Brief:
Every line below that mentions the word "atomic" should be copied out.
═══ Working data ═══
[r2SCAN] Ti-Os-Pb compound TiOs2Pb [Fm-3m]: cell volume per atom = 16.2 Å³/atom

Calculated properties

With GGA-PBEsol, we obtain for orthorhombic HfSnS4 (Cmmm) (+1.5% [100] uniaxial strain) a longest center-to-vertex distance in the S coordination polyhedron of 2.639 Å and a mean ε_trans of -0.198 %.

Calculated properties

bixbyite indium oxide [#206], F_O by r2SCAN meta-GGA -> dNN(F–In) at q = +1 2.24 angstrom, off-center displacement of F (charge state +1) 0.09 angstrom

Calculated properties

CsNb16C8P4Se8 [P-6m2], (0001) facet, slab: large; DFT (r2SCAN); DFT-r2SCAN adsorption energy of atomic oxygen: 2.34 eV
YScSn [I4/mmm], elements: metals; DFT-PBEsol; lowest energy change on exchanging the positions of two dissimilar atoms: 0.64 eV
Mg4Zn3O7 [C2/m], (10-1) surface; DFT (r2SCAN); surface energy: 1.18 J m-2
Ac3BiSc2S6 [Cmc21]; r²SCAN+rVV10; compression modulus: 65 GPa
RbSc3Ta2W2O16 [C2/m]; hybrid DFT (HSE06); E_f: -2.86 eV per atom
BaAcS2 [R-3m]; DFT (r2SCAN); E_f: -2.37 eV per atom
AgAlSi2As4 [I-4]; HSE06+D3; calculated Eg (direct): 1.64 eV; calculated Eg^SOC: 1.53 eV; density: 4.76 g cm⁻³; formation energy ΔEcp relative to the most competing phases: 52 meV per atom
BaAg7FeV7F48 [C2/m]; r²SCANh; atomic volume: 13.9 Å³/atom
LaZr2N3 [Immm]; DFT (r2SCAN); E_f: -1.69 eV per atom
Bi2O2(SO4) [C2/c], (110) facet; DFT (r2SCAN); surface energy: 0.45 J m-2
aluminium selenide (Al2Se3) [Cc], (010) facet; DFT (r2SCAN); semilocal ionisation potential IP = E_vac − EV: 5.93 eV; semilocal electron affinity χ = E_vac − EC: 3.32 eV
KZnBe3AsTe3 [P3m1], (11-20) facet; DFT (r2SCAN); VBM depth below vacuum: 4.73 eV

Calculated properties

MACE-MPA-0+D3(BJ) (machine-learned potential) gives SnSi7C8 (P3m1, #156) (uniaxial strain ∥ [0001]: -3%) an average volume per atom of 10.8 Å^3/atom.
DFT-PBEsol predicts that elpasolite dipotassium sodium hexafluoroaluminate (-2.25% biaxial strain parallel to (111), zero out-of-plane strain) has a strain-induced change in total energy of 5.263 meV atom⁻¹ and an average in-plane stress (σxx + σyy)/2 (tensile > 0) of -2.951 GPa.
revPBE predicts that Li4NBr (P-43m, #215) has a minimum optical phonon frequency ω_min at the Γ point (imaginary modes negative) of 103.8 1/cm.
DFT-PBEsol predicts that WTcO6 (P4/mmm, #123) has an average volume per atom of 13.4 Å^3/atom.
rev-vdW-DF2 predicts that V2WMoTe8 (P3m1, #156) ((0001) in-plane biaxial strain of -0.5%) has an ε⊥ (normal to the (0001) plane) of 0.366 %.
DFT (LDA) gives FeCoB2 (Pmn21, #31) a total magnetic moment per atom of 0.26 μ_B/atom.
DFT-PBEsol gives 39R-silicon carbide an average volume per atom of 10.4 Å^3/atom. In the lab, SiC (P3m1) shows a volume of 10.34 Å³/atom (diffraction).
DFT-PBEsol gives WS3 (tungsten trisulfide) (P6/mmm, #191) (P = 4 GPa) a volumetric strain of -4.725 %.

At the DFT (PBEsol) level, Sc<sub>3</sub>TlB [R-3m] shows a density of states within about 0.4 eV of the Fermi energy of 0.993 states/eV per atom.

DFT (r2SCAN) predicts that KH2PO3Te (space group Cm, #8) has a volume per atom of 16 Å³/atom.
PET-MAD-S 1.6 (machine-learned potential) gives CsCuO2 (space group Cmcm, #63) ((001) in-plane biaxial strain of +0.75%) a volume per atom of 22 Å³/atom. Experimentally, unstrained CsCuO2 (Cmcm) has a volume of 21.59 Å³/atom (diffraction).
DFT (PBE) predicts that orthorhombic SrH2 has a volume per atom of 15 Å³/atom. As measured, it has a volume of 14.93 Å³/atom (293 K, diffraction).
DFT (PBE) gives CuAu-ordered InGaP2 (space group P-4m2) (-1.5% biaxial strain in the (001) plane) a volume per atom of 23 Å³/atom.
═══
Solved problem:
CsNb16C8P4Se8 [P-6m2], (0001) facet, slab: large; DFT (r2SCAN); DFT-r2SCAN adsorption energy of atomic oxygen: 2.34 eV
BaAg7FeV7F48 [C2/m]; r²SCANh; atomic volume: 13.9 Å³/atom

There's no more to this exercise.